* [TASK PROMPT]:
Check each statement against the conversation about the number 729 and Pythagorean music scales. Answer yes or no for each one and quote the words that decide it.
1. The philosopher king and the tyrant are six places apart.
2. A larger power goes with a more pleasant interval.
3. The powers of three describe the constitutions but not the musical scales.

* [TEXT FOR ANALYSIS]:
• • • • •

So 729 is three to the sixth power, the only place mathematically where this was happening routinely was in Pythagorean music scales hold on before you go there.

Speaker 1:

So the tyrant is six places removed from the philosopher king right, and so that's three raised to six, which is 729 right and that correlates exactly with the musical intervals that were common in the time with the Pythagorean music scales, so three to the sixth. So when you look at that, you quickly arrive at this realization that the powers of three describe the musical scales and the constitutions and that the smaller of the power the more pleasant the interval and the more pleasant the constitution. These things actually correlate with one another.

Speaker 2:

That's beautiful.

• • • • •

* [DATASET]:

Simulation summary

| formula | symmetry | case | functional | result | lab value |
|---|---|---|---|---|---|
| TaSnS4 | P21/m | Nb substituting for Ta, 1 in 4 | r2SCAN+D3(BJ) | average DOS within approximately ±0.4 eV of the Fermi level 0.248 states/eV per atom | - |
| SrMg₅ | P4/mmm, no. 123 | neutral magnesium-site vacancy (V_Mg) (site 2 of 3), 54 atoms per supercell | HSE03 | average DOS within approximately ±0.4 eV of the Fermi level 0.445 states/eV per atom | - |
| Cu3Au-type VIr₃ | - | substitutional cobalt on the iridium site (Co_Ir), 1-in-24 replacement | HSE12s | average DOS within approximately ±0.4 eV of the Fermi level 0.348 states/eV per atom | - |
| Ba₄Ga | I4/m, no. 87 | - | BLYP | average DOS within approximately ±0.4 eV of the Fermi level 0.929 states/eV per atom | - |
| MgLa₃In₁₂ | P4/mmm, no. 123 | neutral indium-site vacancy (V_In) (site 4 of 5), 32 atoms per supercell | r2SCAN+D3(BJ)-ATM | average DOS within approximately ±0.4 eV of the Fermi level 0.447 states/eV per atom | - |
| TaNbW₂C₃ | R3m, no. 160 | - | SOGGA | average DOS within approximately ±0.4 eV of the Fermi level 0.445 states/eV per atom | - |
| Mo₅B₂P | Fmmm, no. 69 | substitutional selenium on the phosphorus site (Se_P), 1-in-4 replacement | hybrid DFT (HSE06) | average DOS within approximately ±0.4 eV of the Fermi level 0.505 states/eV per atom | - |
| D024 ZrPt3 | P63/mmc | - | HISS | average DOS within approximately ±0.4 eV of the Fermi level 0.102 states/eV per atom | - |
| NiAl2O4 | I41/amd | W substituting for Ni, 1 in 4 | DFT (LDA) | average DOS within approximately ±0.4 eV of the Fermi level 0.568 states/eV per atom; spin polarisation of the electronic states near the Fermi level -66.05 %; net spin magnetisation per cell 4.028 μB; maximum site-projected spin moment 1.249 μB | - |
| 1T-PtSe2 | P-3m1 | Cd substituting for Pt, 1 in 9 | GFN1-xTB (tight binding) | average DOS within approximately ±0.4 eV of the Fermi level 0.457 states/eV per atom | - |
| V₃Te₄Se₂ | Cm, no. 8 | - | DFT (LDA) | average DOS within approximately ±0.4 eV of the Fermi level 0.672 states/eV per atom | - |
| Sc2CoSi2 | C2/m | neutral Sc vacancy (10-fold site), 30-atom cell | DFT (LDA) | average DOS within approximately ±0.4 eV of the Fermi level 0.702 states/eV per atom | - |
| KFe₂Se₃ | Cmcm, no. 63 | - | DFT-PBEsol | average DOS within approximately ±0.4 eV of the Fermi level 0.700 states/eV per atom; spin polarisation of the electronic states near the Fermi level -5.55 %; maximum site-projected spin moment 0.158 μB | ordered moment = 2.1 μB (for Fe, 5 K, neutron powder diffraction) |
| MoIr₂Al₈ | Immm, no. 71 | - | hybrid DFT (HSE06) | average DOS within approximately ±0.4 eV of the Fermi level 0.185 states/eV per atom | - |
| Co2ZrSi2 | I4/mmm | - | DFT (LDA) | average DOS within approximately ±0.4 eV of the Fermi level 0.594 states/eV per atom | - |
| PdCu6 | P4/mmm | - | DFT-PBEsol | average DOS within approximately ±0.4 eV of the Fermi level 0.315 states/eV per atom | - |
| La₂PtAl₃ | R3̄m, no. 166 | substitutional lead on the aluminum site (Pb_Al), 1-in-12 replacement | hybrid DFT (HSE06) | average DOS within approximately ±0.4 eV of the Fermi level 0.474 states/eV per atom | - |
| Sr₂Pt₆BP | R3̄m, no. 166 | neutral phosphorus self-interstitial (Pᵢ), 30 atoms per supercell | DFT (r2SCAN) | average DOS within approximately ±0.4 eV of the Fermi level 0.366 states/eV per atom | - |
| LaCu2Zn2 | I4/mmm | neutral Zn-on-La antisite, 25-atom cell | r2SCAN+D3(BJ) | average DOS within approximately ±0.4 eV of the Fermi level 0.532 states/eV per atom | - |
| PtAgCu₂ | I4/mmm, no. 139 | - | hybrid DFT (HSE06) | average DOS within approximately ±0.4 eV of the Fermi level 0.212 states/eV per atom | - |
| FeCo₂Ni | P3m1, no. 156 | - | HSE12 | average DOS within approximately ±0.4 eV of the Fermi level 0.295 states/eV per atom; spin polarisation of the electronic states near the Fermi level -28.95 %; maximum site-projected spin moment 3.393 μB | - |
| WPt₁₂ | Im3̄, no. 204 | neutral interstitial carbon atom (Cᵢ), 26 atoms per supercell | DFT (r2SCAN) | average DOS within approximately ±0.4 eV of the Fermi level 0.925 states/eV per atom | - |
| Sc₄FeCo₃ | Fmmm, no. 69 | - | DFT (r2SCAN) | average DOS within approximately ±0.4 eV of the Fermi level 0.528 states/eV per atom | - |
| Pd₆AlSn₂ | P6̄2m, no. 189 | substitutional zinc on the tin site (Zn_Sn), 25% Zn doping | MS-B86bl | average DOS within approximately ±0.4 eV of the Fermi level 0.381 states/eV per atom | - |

• • • • •

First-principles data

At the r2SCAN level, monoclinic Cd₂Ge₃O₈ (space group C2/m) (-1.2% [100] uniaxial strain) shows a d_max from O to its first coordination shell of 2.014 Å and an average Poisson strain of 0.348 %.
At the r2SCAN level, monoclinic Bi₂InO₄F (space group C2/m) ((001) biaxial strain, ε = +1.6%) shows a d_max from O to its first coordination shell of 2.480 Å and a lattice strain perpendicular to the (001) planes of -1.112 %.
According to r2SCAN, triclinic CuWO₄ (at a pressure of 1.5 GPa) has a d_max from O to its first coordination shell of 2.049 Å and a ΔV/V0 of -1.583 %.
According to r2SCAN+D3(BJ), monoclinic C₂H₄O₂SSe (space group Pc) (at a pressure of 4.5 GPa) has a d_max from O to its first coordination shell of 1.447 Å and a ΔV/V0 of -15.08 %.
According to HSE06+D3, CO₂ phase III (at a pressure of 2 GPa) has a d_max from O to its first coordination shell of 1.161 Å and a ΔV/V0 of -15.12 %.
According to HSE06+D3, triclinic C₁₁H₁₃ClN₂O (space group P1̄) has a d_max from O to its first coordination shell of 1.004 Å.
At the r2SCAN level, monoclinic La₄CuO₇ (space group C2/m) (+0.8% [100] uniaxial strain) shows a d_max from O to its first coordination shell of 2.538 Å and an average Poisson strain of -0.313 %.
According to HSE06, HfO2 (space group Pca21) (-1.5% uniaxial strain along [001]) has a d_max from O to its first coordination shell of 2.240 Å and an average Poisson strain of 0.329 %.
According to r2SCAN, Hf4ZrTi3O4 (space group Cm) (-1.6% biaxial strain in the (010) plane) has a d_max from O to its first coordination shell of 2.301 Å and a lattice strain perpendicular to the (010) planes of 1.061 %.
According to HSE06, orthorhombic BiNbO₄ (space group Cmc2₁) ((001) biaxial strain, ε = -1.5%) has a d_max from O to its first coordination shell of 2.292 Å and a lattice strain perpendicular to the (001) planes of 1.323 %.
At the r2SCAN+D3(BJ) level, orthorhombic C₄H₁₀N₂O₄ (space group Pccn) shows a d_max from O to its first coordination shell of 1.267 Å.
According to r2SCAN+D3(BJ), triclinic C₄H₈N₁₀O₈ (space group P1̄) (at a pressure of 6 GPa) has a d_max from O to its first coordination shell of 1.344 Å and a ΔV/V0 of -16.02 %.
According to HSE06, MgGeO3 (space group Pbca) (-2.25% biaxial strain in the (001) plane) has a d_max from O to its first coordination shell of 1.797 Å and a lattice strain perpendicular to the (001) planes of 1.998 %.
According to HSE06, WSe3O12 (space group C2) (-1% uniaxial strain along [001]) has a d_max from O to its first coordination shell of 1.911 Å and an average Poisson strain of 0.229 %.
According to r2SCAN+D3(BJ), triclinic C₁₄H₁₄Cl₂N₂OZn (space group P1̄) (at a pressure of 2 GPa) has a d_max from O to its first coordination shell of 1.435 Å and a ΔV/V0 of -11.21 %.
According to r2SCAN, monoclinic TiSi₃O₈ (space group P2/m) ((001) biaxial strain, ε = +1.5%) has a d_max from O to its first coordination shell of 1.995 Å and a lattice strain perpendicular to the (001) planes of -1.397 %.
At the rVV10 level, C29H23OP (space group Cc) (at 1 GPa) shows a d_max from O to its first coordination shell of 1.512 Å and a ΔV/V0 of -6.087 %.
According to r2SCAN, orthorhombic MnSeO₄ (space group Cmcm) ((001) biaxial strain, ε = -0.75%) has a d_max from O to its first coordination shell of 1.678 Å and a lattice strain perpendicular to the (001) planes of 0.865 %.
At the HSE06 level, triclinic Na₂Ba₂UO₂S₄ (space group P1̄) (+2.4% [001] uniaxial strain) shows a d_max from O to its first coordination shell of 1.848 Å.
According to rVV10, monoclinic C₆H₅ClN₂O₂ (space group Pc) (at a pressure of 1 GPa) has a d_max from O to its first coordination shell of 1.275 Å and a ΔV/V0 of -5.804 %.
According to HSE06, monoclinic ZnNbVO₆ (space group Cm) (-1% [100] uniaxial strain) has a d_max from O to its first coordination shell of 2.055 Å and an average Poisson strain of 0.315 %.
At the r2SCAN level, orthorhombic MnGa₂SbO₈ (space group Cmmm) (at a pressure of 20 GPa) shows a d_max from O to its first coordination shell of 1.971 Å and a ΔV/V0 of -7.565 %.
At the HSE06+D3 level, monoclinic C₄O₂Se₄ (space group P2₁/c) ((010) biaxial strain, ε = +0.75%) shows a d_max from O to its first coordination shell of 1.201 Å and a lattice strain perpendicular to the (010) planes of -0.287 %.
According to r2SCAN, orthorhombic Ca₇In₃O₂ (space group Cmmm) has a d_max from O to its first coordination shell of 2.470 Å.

• • • • •

* [RESPONSE TO THIS TASK]:
1. Yes: "the tyrant is six places removed from the philosopher king"
2. No: "the smaller of the power the more pleasant the interval"
3. No: "the powers of three describe the musical scales and the constitutions"